Yesterday my wife and I left Paris for Omaha. That’s not a sentence most people would enjoy writing, but we’ve been gone a month and look forward to our home and dullish routines. Twenty-five years ago I was in Paris nearly every month and my wife often accompanied me. She did the museums, cathedrals and other large buildings. I worked. I enjoyed interacting with the French in a non-tourist setting and kidded my wife that she did dead France while I did live France.
This trip we focused on dead France … and walking. Museums and walking. Cathedrals and walking. Monuments and walking. Walking to find new and interesting places to eat. Sometimes just walking to watch the street life. But if you placed all of our steps end to end, you still wouldn’t reach a Brasserie-free zone. How cool is that!
We noticed a couple of differences from twenty-five years ago. For one thing, tourism isn’t nearly as easy or enjoyable. Terrorists and technologists put a dampener on the fun.
Security is everywhere. And I mean tough, no nonsense soldiers, not our clock-watching TSA gatekeepers. These decked out fully armed men and women strode purposefully in urban warfare formation. They never stopped. They never quit looking around. They never acted friendly.
Every public place included security checkpoints. In most cases, this meant two lines; one to check your bags and another for tickets. Standing line could wear you out before you got the first glance at a historic artifact. Worse, everything was cordoned off. No more grand vistas of the Eiffel Tower. The base is surrounded by barricades and open space under the tower is the province of black and white photographs from the pre-digital age. Notre Dame is still free, but a glacial line to get through security can consume the entire forecourt. If you’re a millennial, you think this is normal. How terribly sad.
Technologist have spoiled the party as well. Everybody born after the breakup of the Beatles has a selfie stick and insists on recording every moment of their lives. It’s as if they can’t enjoy life in the moment. They must see a digital representation to believe it’s real. And they can’t just snap their picture and get on with it. They wield their selfie stick like a baton, twirl it, shove it in other people’s faces, or just endlessly hold up traffic as they preen and mug for the perfect shot to share with the world on Instagram. Everybody is a celebrity in their own mind.
In the olden days, read the distant Twentieth Century, single-purpose cameras took photographs on expensive film that took more coin to develop and print. It also cost far too much to make a copy for everyone on the planet. Tourists stood away from the object of interest, took their picture, and moved on. That meant Kodak Moments seldom disrupted your enjoyment of a world wonder. Not today. People crowd forward so they can shoot backwards while claiming an arc of free space by waving a plastic stick with all of the authority of a scepter. Digital is free, everyone has a device, and spreading copies to people you don’t know is de rigueur. Pity the poor soul who just wants to feast on an exhibit with their eyes and ears.

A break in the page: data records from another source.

Output of a DFT surrogate:

We ran ML-r²SCAN on the strontium aluminum phosphide Sr₃Al₂P₄ in C2/c (temperature: 300) and found that its κ_L (avg., isotopically pure, 300 K, r2SCAN-BTE) is 2.57 W/(m K).

When the beryllium magnesium tin phosphide BeMgSn₂P₄ in I4̄ is calculated with ML-r²SCAN+rVV10, the κ_L (avg., isotopically pure, 300 K, r2SCAN-BTE) is 24.1 W/(m K).

We ran ML-r²SCAN+U on NaFe2Se6 in P42nm (at 300 K) and found that its κ_lat without phonon-isotope scattering is 0.82 W/(m K).

When the copper titanium oxide Cu₂TiO₅ in P1̄ (at 300 K) is calculated with ML-r²SCAN, the κ_lat without phonon-isotope scattering is 9.1 W/(m K).

When the titanium nickel manganese oxide Ti₂NiMnO₆ in C2/c (at 300 K) is calculated with ML-r²SCAN+U, the κ_lat without phonon-isotope scattering is 8.0 W/(m K).

We ran ML-r²SCAN on the barium copper tungsten oxide BaCu₃W₂O₁₀ in C2/m (at 300 K) and found that its κ_lat without phonon-isotope scattering is 2.30 W/(m K).

When K₅Na₂Si₉Ge₃Pt in I4̄m2 (temperature: 300) is calculated with ML-r²SCAN, the κ_L (avg., isotopically pure, 300 K, r2SCAN-BTE) is 0.78 W/(m K).

We ran ML-r²SCAN on the indium tungsten nitride In₂WN₄ in P2₁/c (at 300 K) and found that its κ_lat without phonon-isotope scattering is 7.6 W/(m K).

When the thallium indium selenide TlIn₃Se₅ in R32 (temperature: 300) is calculated with ML-r²SCAN+rVV10, the κ_L (avg., isotopically pure, 300 K, r2SCAN-BTE) is 0.42 W/(m K).

We ran ML-r²SCAN on intermetallic ZrFeRhAl in F4̄3m and found that its κ_L (avg., isotopically pure, 300 K, r2SCAN-BTE) is 21.3 W/(m K).

When BaCaGaBiO in Pbca (at 300 K) is calculated with ML-r²SCAN+rVV10, the κ_lat without phonon-isotope scattering is 2.06 W/(m K).

We ran ML-r²SCAN+U on β-MnB₄O₇ (at 300 K) and found that its κ_lat without phonon-isotope scattering is 22.8 W/(m K).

These inconveniences were restricted to tourist attractions. Our small hotel in a pleasant neighborhood had all the charm of the Paris we knew twenty-five years ago. We were nestled on a quiet side street, with tiny grocery stores, casual cafés, fine dining, with trendy shopping, Metro stations, and bustling Parisians just steps away.
We had a wonderful time. Actually, our first visit was thirty-five years ago. At the time, we had never been anyplace more exotic than Tijuana. On our first night, we walked out of our Left Bank hotel and wandered down the street to a restaurant. We had no idea how to order. We knew no French. The waiters knew no English. We were so naïve, we ordered entrées as our main course. We had accidentally chosen La Coupole, the most famous and historic restaurant on all of the Left Bank. The whole experience was fun as hell, and it had a lot to do with our penchant for travel ever since. We were again in Paris for our fiftieth anniversary, so we decided to celebrate our grand night at La Coupole. It was fun. The food was great. The waiters charming. And best of all, the ghosts of all those famous artists and writers joined us in celebration of our first fifty years together.
Viva la France.
P.S: I write this from New York City, not Omaha. Our flight was cancelled. My last post (Planes, Trains, and Automobiles) bewailed our travel mishaps getting to New York. Evidently our travel hobgoblin has returned.